Norm Gallagher and Mick Lewis went to prison to stop the park from becoming a Kleenex factory. Fred Hardy was the one to get the unions involved and put a black ban on what was to become the Hardy Gallagher Reserve. To them, we owe this beautiful park that the people of Melbourne enjoy. Here is Nature AND Memory. Community Gardens are grand when they beautify but not when they destroy what it already beautiful. Jane Garrett, former Mayor of the City of Yarra; now State member for Brunswick and Stephen Jolly councillor for the City of Yarra showed up at a rally organised by the Friends of Hardy-Gallagher Reserve on Australia Day. I never thought to say that about politicians but the proof of their common sense and humanity was in the pudding, right there, defending parkland for the people – for the 99%.
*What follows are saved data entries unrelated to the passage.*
Simulation summary

| compound | space group | system | method | remark | specific surface energy [J m⁻²] |
|---|---|---|---|---|---|
| V5Ir(010) | Cmmm | 6.2 Å slab | r2SCAN+SOC | - | 3.39 |
| Y2PdGe | P21/m | (100) surface, 10.8 Å film | r2SCAN+SOC | doubtful: it includes the strain energy of another functional's geometry | 0.95 |
| Ba3LaO4(100) | I4/mmm | 10.7 Å slab | SevenNet-l3i5 (machine-learned potential) | - | 0.00 |
| VPdS2(11-20) | P-6m2 | 9.2 Å slab | PBEsol | - | 1.21 |
| Ta2WMo3N4 | P4mm | (110) surface, 6.4 Å film | HSE06 | doubtful: it includes the strain energy of another functional's geometry | 2.40 |
| Hf2TiIrO8(010) | Cmm2 | 10.1 Å slab | SevenNet-0 (machine-learned potential) | - | 0.82 |
| CdGe2O5(100) | P-1 | 9.7 Å slab | LDA | doubtful: it includes the strain energy of another functional's geometry | 1.34 |
| FeAs4(010) | C2/m | 11.2 Å slab | r²SCAN | - | 0.88 |
| V2Mo(110) | I4/mmm | 10.6 Å slab | HSE06 | doubtful: it includes the strain energy of another functional's geometry | 2.77 |
| Sr2GeN2(110) | Cmce | 7.3 Å slab | PBEsol | - | 0.82 |
| BaCaCdAs2(100) | Cmc21 | 6.6 Å slab | HSE06 | - | 0.84 |
| Sc3Hf2NbN6(010) | C2/m | 9.4 Å slab | PBEsol | - | 3.09 |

Computed values

| formula | symmetry | system | functional | substitution energy [eV] |
|---|---|---|---|---|
| Co-Ag-Al compound CoAgAl₃ | P3m1, no. 156 | substitutional Ga impurity at the Al site (8-fold site), 1 in every 18 substituted | r2SCAN+SOC | 0.3 |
DFT results

Stillinger-Weber (force field) gives Zn8Se7Te (R3m) (ε_[0001] = -1.5%, uniaxial) a strain energy Es of 1.325 meV/atom and a uniaxial stress (tension positive) of -1.194 GPa.

r²SCAN gives InAl6PAs6 (Imm2) a calculated minimum direct energy gap of 1.638 eV.

PBEsol gives Li2CdGeO4 (C2/m) a reciprocal of the direction-averaged inverse hole effective mass of 1.490 mₑ.

PBEsol gives the barium molybdenum sulfide BaMoS3 (P6_3/mmc) ((11-20) biaxial strain, ε = -1.6%) a magnetic moment per atom of 0.25 Bohr magnetons per atom.

r2SCAN+SOC gives LuIn3 (Pm-3m) (remark: doubtful) a mean Fermi velocity ⟨vF⟩ of 7.313 10⁵ m/s.

PBE gives K5NaSe3 (P-62m) a calculated minimum direct energy gap of 1.223 eV.

LDA predicts that Mo2SSe3 (P3m1) ((0001) biaxial strain, ε = +2%) has a calculated minimum direct energy gap of 0.929 eV.

PBEsol gives the zirconium indium silicide Zr2InSi (P6_3/mmc) a calculated electronic band gap of 0.00 eV.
First-principles data

r2SCAN predicts that Nb4Co3Ir in I4/mmm (-4.5% uniaxial strain along [110]) has a mean strain normal to the load axis of 2.097 %. PBEsol gives Ni2CuAl3 in P-3m1 a frequency of the lowest Γ-point optical mode (negative values denote imaginary frequencies) of 121.3 1/cm. r²SCAN+rVV10 predicts that MoNi5 in Cmmm, No. 65 has a mean atomic volume of 11.1 Å³ per atom. rVV10 predicts that SiSe in Cmc21, No. 36 has a mean atomic volume of 24.8 Å³ per atom.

First-principles data

crystal & space group & system & theory & remark & top optical phonon [cm⁻¹] & measured \\
\hline
NbMo5N6 & C2/m & - & PET-OMat-S (machine-learned potential) & without LO-TO splitting & 588 & - \\
CaIr₂As₂ & I4/mmm, No. 139 & - & PBEsol & without LO-TO splitting & 270 & - \\
W₂MoS₉ & Cmmm, No. 65 & - & PET-OMAD-S (machine-learned potential) & without LO-TO splitting & 453 & - \\
In₂GaAlO₆ & P6̄m2, No. 187 & - & MACE-MPA-0+D3(BJ) (machine-learned potential) & without LO-TO splitting & 704 & - \\
HgZn₄Te₅ & I4̄, No. 82 & - & Stillinger-Weber (force field) & without LO-TO splitting & 274 & - \\
RbOs₂C₆ & Fd3̄m, No. 227 & - & MACE-MPA-0 (machine-learned potential) & without LO-TO splitting & 967 & - \\
galena (PbS) & Fm-3m & +2.4% uniaxial strain along [001], other dimensions held & PET-OMat-S (machine-learned potential) & without LO-TO splitting & 35 & unstrained PbS (Fm-3m): highest zone-centre phonon = 65.04 cm⁻¹ (300 K, zone-centre TO phonon) \\
chalcopyrite silver aluminium selenide & - & - & PBE+D4 & without LO-TO splitting & 360 & - \\
RuNiSi₂ & P2₁, No. 4 & +1.6% biaxial strain in the (100) plane & r²SCAN & without LO-TO splitting & 433 & - \\
Hf₃MoN₄ & Cmmm, No. 65 & - & PET-MAD-S 1.6 (machine-learned potential) & without LO-TO splitting & 551 & - \\
Eu₃PBi & P6̄m2, No. 187 & - & PET-OMat-S (machine-learned potential) & without LO-TO splitting & 230 & - \\
TaNbN2 & P-6m2 & +1% biaxial strain in the (11-20) plane & PET-MAD-S 1.6 (machine-learned potential) & without LO-TO splitting & 639 & - \\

First-principles data

[r2SCAN+rVV10] α-cristobalite SiO2(101) with 4.9 single silanols per nm², etch step (*O)3Si(SH) + HCl(g) → (*O)3SiCl + H2S(g) (HCl replacing SH), 1.63 nm² cell (remark: the saddle covers only a later part of the step): vibrational zero-point correction to ΔE‡ with respect to the pre-reaction adsorption complex = 0.03 eV, zero-point energy correction to the TS energy with respect to the isolated reactants = 0.07 eV
[r2SCAN+rVV10] Si(111), with one H on each top Si atom, etch step (*Si)SiCl3 + HCl(g) → *SiH + SiCl4(g) (HCl breaking the last Si-Si back bond; once the site has reacted with 2 HCl), 1.15 nm² cell (remark: other bonds change too): change in zero-point energy from the adsorbed state to the transition state = -0.04 eV, ZPE correction to the transition-state energy (vs. separated reactants) = -0.01 eV
[r2SCAN+rVV10] anatase TiO₂(001) ALD starting surface with 4.7 terminal hydroxyls (OH) per nm², reaction (O)2TiCl2* + H2O → (O)2TiCl(OH)* + HCl (co-reactant's ligand exchange; following O-H* + TiCl4 → O-TiCl3* + HCl and then O-H* + O-TiCl3* → (O)2TiCl2* + HCl; the grafted Ti is bonded to two O of the surface), 1.28 nm² slab cell: ΔE_ZPE of the intrinsic activation barrier (adsorbed state → TS) = -0.09 eV, ZPE correction to the transition state energy, referenced to the separated reactants = 0.03 eV, ΔZPE_ads before reaction = 0.12 eV, zero-point energy correction to the reaction energy from the separated reactants to the separated products = -0.06 eV
[r2SCAN+rVV10] pristine amorphous HfO₂ surface, etch step CH3F(g) → CH3 (on 1 O) + F (on 1 Hf) (CH3F breaking its C-F bond), lateral cell area of 1.19 nm² (remark: one patch of a glass that a learned potential made): change in zero-point energy from the adsorbed state to the transition state = -0.06 eV, ZPE correction to the transition-state energy (vs. separated reactants) = 0.00 eV, zero-point energy correction to the pre-reaction adsorption energy = 0.06 eV, ZPE(product) − ZPE(separated reactants) = 0.05 eV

Calculated properties

- amorphous SiO2 with 4.1 OH per nm², reaction [C6H4N3]* + MoO2Cl2 → Cl* + [C6H4N3]MoO2Cl at a full inhibitor layer of benzotriazole (bound by benzotriazole + OH* → C6H4N3* + H2O; 2.1 per nm²), 1.45 nm² cell: rev-vdW-DF2//r²SCAN+rVV10 (remark: not checked against measurements; an unconfirmed saddle; one patch of a glass that a learned potential made; the slab has a lower form) apparent barrier (transition state vs. separated reactants) 0.47 eV, activation energy from the adsorbed state 1.40 eV
- indium gallium zinc oxide (R3m), Ge_Ga defect, ordered model, q = +1, n_def = 1×10²⁰ cm⁻³, without phonon-carrier scattering: HSE06 (partly with r²SCAN force constants) + T-matrix and Boltzmann transport (remark: the same calculation in r2SCAN missed its lab check on dopants that give free carriers; the defect's scattering is probably a little low; the real, disordered material conducts heat much less well) mean phonon-defect scattering rate at 0.5 THz (force-constant perturbation only) 0.0022 ns⁻¹, mean phonon-defect scattering rate at 1 THz (force-constant perturbation only) 0.030 ns⁻¹, mean phonon-defect scattering rate at 1.5 THz (force-constant perturbation only) 0.13 ns⁻¹, mean phonon-defect scattering rate at 2 THz (force-constant perturbation only) 0.45 ns⁻¹, mean phonon-defect scattering rate at 3 THz (force-constant perturbation only) 14 ns⁻¹, mean phonon-defect scattering rate at 4 THz (force-constant perturbation only) 6.6 ns⁻¹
Computed values

DFT (PBE) run on TaWO4 in Cmmm, Cl substituting for O (next to 1 Ta and 2 W), 6.25% Cl (remark: doubtful: the cells may differ in a second way, such as a distortion that only some of them made, so their differences needn't come from the stated change) finished: density of states within about 0.4 eV of the Fermi energy = 0.332 states/eV per atom
PBE+D4 run on NaCl-type InSe, Sb-on-In substitution, site fraction 1/16 finished: density of states within about 0.4 eV of the Fermi energy = 0.453 states/eV per atom
DFT (r2SCAN) run on monoclinic C6 Nb3 Ta1 V2 in C2/m, #12 finished: density of states within about 0.4 eV of the Fermi energy = 0.406 states/eV per atom
DFT (PBEsol) run on W2MoSi6 in Fmmm, neutral Si-on-W antisite, 27-atom cell finished: density of states within about 0.4 eV of the Fermi energy = 0.240 states/eV per atom
DFT-LDA run on CoP3 skutterudite, Te-on-P substitution, doped with 4.17% tellurium (remark: doubtful) finished: density of states within about 0.4 eV of the Fermi energy = 0.169 states/eV per atom
RPBE run on Cr1 O6 Re1, two-dimensional (2D) nanosheet finished: density of states within about 0.4 eV of the Fermi energy = 0.220 states/eV per atom, spin polarisation near the Fermi level = 15.49 %, maximum atom-resolved spin moment = 0.255 Bohr magnetons
DFT (PBE) run on 1T-PtSe2, neutral antisite Se on the Pt sublattice, biaxially strained by +1.5% in the (0001) plane, cell of 27 atoms (remark: doubtful: the average over energy may be far from the value at the Fermi level itself, and can even change the other way) finished: density of states within about 0.4 eV of the Fermi energy = 0.344 states/eV per atom
DFT-LDA run on trigonal C1 Si3 in P3m1, #156, -0.5% biaxial strain in the (0001) plane (remark: doubtful) finished: density of states within about 0.4 eV of the Fermi energy = 0.214 states/eV per atom
rev-vdW-DF2 run on trigonal Nb1 S3 Te1 W1 in P3m1, #156, neutral S vacancy defect (site 3 of 3), cell size N_atoms = 24 (remark: doubtful) finished: density of states within about 0.4 eV of the Fermi energy = 0.586 states/eV per atom
r2SCAN+SOC run on monoclinic Cs2 N1 O11 Os4 in C2, #5, middle one of the dopant pairs finished: density of states within about 0.4 eV of the Fermi energy = 0.475 states/eV per atom
optB88-vdW run on Mn5Si3-type Y5Si3 finished: density of states within about 0.4 eV of the Fermi energy = 0.664 states/eV per atom
DFT (PBEsol) run on trigonal ordered In0.75Ga0.25Sb in P3m1, #156, Te-on-Sb substitution (site 3 of 4), doped with 6.25% tellurium finished: density of states within about 0.4 eV of the Fermi energy = 0.115 states/eV per atom
DFT (PBE) run on tetragonal N3 Ti2 Zr1 in I4/mmm, #139, neutral Ti vacancy defect, cell size N_atoms = 30 finished: density of states within about 0.4 eV of the Fermi energy = 0.308 states/eV per atom
DFT (PBEsol) run on cubic Re1 Sc1 Ta1 Zn1 in F-43m, #216 finished: density of states within about 0.4 eV of the Fermi energy = 0.600 states/eV per atom
DFT (PBE) run on tetragonal As2 P1 Pd4 Sb1 Sr2 in P4mm, #99 finished: density of states within about 0.4 eV of the Fermi energy = 0.451 states/eV per atom
LAK run on trigonal C1 Ge1 Si2 in P3m1, #156 finished: density of states within about 0.4 eV of the Fermi energy = 0.180 states/eV per atom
Computed values

We ran HSE06 on hexagonal AlMo4GeC2 in P-6m2, #187 and found that its formation energy is -0.13 eV/atom.

We ran PBEsol on orthorhombic ordered GeSe0.5S1.5 in Pmc21, #26 and found that its reflectance (589 nm) is 48.90 %, its Im(ñ) at 589 nm is 2.114, its refractive index n (λ = 193 nm) is 1.241 and its Im(ñ) at 193 nm is 2.321.

We ran r2SCAN on Fe3Ni in Cmmm and found that its mass density is 8.199 g/cm³, its ⟨dNN⟩ is 2.436 Å, its cell length a is 2.982 Å, its b is 3.928 Å, its lattice parameter c is 7.823 Å and its shortest interatomic distance involving Ni is 2.427 Å.

We ran PBEsol on tetragonal manganese mononitride in I4/mmm, #139 and found that its cell length a is 2.904 Å, its lattice parameter c is 4.048 Å, its mass density is 6.707 g/cm³ and its ⟨dNN⟩ is 2.024 Å. In experiments on MnN (I4/mmm), a = 2.994, c = 4.175 Å (synchrotron powder X-ray diffraction).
Computed values

LiZnP (F-43m) by DFT-PBEsol -> calculated widest gap near the Fermi level 1.151 eV, calculated gap between filled and empty levels 1.151 eV [experiment: band gap = 2.04 eV (half-Heusler)]
GaAl₂AsSb₂ (P3m1, trigonal) by PBE+D3(BJ) -> calculated widest gap near the Fermi level 0.215 eV, calculated gap between filled and empty levels 0.215 eV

These gardeners have tried to take over public parkland for their private use for years. They have been pushed to the tail end of Fitzroy and Princess Hill until they butted into the shores of Brunswick last year. They are trying again in 2011 and 2012 after the 2010 public protest which was in all the newspapers.
I have been told that parks are not legally protected. If one can get enough residents to agree, one can make use of parkland in another way than listening to the wind in the trees, speaking to strangers under the wide open sky or picnicking on the grass a book sliding from lazy fingers; one can cut the trees, dig up the grass, put in wire fences and make a concentration camp for vegetables. The will of certain individuals, by playing with council boundaries and different wards, can prevail over the will of the people by making a land grab on public property.
The word community in community garden is misleading. Private plots and fences are not a community activity but a push for more private land. The drive behind the project is quite surprising. From where and what does this passion stem?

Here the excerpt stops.